Let me give you the brief:

When I first started uni in Manchester two years ago, I met a girl, lets call her Helen. Now Helen and I completely fancied each other but we were such good friends that I didn't want to go messing up our relationship by trying to take things further. Typical loner type response that really. But I wasn't to know better.

Anyways, I failed the year and went home and took a year out. I lost contact with Helen and now I'm back. She knows I'm back. I haven't seen her yet though. I haven't had a chance to meet her since I started uni again 3 weeks ago because I caught the flu and I was awa on the field trip etc.

You must understand I've had major 'oneitis' over this chick for the past 18 months when the heart did grow fonder. I imagined situations in my head where I'd meet up with her again. I want to suprise her etc. You get the picture.
I suppose the ideal situation would be to see her in a club without her seeing me and then teasing her by tapping her on the shoulder and then turning around etc.
Physically I've also changed. I have much much longer hair, so I'm not sure whether she'd recognise me.

Anyways, here's the stinker.

I go out tonight to the union with soem friends from when I was last at uni.
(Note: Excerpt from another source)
First-principles data

K2MnZr2S6 (space group C2/m) by HSE06 -> theoretical direct band gap 2.14 eV
Rb6O2BrCl (space group Cmmm, orthorhombic) by HSE06 -> theoretical direct band gap 1.84 eV, theoretical band gap with SOC 1.85 eV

We sat and watched the France v Ireland game and I was feeling good. I was actually up for pulling a girl tonight, so I was on the lookout, catching girls eyes and stuff. So I was pretty confident with myself. Feeling suave and what-not.

So we go on to the Rock kitchen on Oxford road. Now, this is the type of haunt that Helen would show-up to. But I wasn't betting on it and didn't really think it was her thing anyways.
I just spent the first hour drinking water (I don't drink) standing at the back of the hall checking everyone out. The music was metal and basically sucked.

So anyways, I see Helen on the dancefloor!

I immediately get major butterflies and my confidence just melts away from under my feet. I turn into a nervous wreck.
I teold my mate she was here and he was all excited trying to encourage me to look for her. (By this time she'd dissapeared).

But I didn't want to go around the club trying to look for her. Like I said I wanted to suprise her or tease her tsomehow, not just walk up to her and wave which I thought would be pretty weak.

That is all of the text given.